Task description
Using the court opinion in U.S. v. Medina, answer these questions.
(a) On what date was the case decided?
(b) Which attorney is listed for the defendant-appellant?
(c) What bond amount did Magistrate Swartz set, and how large a cash deposit could satisfy it?

Reading passage
U.S. v. Medina

Citation775 F.2d 1398
Decision Date18 October 1985
Docket NumberNo. 85-3787,85-3787
PartiesUNITED STATES of America, Plaintiff-Appellee, v. Juan Jesus MEDINA, Defendant-Appellant.
CourtUnited States Courts of Appeals. United States Court of Appeals (11th Circuit)

Raymond Takiff, Coconut Grove, Fla., for defendant-appellant.

Michael Rubenstein, Asst. U.S. Atty., Tampa, Fla., for plaintiff-appellee.

Appeal from the United States District Court for the Middle District of Florida.

Before GODBOLD, Chief Judge, HILL and ANDERSON, Circuit Judges.

BY THE COURT:

This case is before the Court on Defendant-Appellant Medina's emergency motion for bail pending trial. As presented to us, the facts appear to be as follows:

Following his arrest on charges of possession with intent to distribute approximately eight tons of marijuana, Medina was first brought before the Honorable George T. Swartz, a United States Magistrate sitting in Lee County for the Middle District of Florida, on August 29, 1985. The defendant was not represented by counsel at that appearance and had refused to provide any information to a United States Probation Office Pretrial Services Officer for the purpose of preparing a pre-bail report for the court. Counsel for the government also was not present at the defendant's initial appearance before the federal magistrate. Magistrate Swartz set bond in the amount of $500,000, which could be satisfied by payment of a $50,000 cash deposit into the court's Registry.

Data shown
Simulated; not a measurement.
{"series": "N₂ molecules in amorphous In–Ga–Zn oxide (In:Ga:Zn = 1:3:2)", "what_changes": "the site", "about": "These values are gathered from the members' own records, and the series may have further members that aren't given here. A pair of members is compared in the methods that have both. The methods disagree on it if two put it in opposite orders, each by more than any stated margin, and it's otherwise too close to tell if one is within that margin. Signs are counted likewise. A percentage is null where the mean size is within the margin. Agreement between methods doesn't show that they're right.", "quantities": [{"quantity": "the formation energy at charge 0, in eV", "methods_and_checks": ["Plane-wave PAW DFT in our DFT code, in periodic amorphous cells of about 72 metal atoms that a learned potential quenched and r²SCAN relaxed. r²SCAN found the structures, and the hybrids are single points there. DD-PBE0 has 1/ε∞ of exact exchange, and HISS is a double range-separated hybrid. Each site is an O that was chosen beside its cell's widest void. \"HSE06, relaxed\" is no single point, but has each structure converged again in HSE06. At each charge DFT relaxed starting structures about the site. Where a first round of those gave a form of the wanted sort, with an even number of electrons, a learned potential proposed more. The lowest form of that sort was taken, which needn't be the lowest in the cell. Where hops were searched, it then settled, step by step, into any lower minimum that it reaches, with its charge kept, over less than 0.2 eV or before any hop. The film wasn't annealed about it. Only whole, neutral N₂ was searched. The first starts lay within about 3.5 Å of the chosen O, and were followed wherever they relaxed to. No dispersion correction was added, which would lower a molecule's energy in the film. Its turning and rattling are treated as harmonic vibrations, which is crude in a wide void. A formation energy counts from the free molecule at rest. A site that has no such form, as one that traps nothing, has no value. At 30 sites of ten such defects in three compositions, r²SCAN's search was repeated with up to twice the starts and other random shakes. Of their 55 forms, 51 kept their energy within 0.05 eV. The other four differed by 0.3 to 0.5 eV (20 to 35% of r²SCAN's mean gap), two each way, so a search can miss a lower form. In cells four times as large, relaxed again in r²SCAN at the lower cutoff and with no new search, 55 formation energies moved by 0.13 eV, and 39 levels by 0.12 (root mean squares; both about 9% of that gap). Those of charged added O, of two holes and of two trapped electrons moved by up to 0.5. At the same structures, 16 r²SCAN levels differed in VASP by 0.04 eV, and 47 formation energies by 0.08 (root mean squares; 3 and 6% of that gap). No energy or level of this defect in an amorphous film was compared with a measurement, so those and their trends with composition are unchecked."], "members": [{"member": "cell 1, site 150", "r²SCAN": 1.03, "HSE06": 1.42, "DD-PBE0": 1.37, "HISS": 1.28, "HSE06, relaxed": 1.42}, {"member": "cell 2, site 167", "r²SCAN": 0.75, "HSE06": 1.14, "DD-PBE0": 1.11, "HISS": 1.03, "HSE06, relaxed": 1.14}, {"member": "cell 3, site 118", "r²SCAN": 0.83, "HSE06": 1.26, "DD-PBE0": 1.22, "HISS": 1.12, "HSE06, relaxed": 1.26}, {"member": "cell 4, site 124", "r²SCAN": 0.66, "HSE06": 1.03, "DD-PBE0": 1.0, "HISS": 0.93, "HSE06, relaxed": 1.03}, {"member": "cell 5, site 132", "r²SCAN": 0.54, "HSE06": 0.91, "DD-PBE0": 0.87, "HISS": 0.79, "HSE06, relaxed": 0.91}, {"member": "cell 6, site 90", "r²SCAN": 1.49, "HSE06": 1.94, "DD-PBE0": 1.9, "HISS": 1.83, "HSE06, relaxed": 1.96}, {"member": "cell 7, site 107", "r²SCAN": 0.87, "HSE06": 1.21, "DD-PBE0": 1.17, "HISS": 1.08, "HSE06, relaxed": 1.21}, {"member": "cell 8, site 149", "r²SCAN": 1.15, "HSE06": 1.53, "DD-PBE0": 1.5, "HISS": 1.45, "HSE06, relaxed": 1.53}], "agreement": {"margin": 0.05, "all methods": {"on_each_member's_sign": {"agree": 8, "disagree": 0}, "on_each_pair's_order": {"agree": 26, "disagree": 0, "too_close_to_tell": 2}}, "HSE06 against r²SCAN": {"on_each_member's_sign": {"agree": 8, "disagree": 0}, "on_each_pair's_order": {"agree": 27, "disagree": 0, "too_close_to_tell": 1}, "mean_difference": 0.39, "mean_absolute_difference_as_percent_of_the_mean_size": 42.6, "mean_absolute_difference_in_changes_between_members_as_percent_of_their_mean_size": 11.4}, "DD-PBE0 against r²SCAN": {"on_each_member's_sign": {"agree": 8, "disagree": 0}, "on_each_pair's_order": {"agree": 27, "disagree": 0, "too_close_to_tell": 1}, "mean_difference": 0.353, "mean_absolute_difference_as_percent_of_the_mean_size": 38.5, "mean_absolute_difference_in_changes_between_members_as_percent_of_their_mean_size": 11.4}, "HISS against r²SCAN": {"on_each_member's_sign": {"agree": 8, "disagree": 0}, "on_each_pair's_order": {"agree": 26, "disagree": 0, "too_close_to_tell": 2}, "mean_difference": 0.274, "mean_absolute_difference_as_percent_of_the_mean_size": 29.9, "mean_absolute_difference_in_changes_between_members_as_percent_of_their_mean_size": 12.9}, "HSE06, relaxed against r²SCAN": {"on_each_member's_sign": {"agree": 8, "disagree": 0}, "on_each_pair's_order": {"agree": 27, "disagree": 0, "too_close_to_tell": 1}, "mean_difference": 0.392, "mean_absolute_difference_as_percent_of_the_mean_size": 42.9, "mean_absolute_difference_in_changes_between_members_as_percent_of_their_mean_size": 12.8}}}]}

Answer section
(a) 18 October 1985
(b) Raymond Takiff
(c) Bond was set at $500,000, and a $50,000 cash deposit into the court's Registry could satisfy it.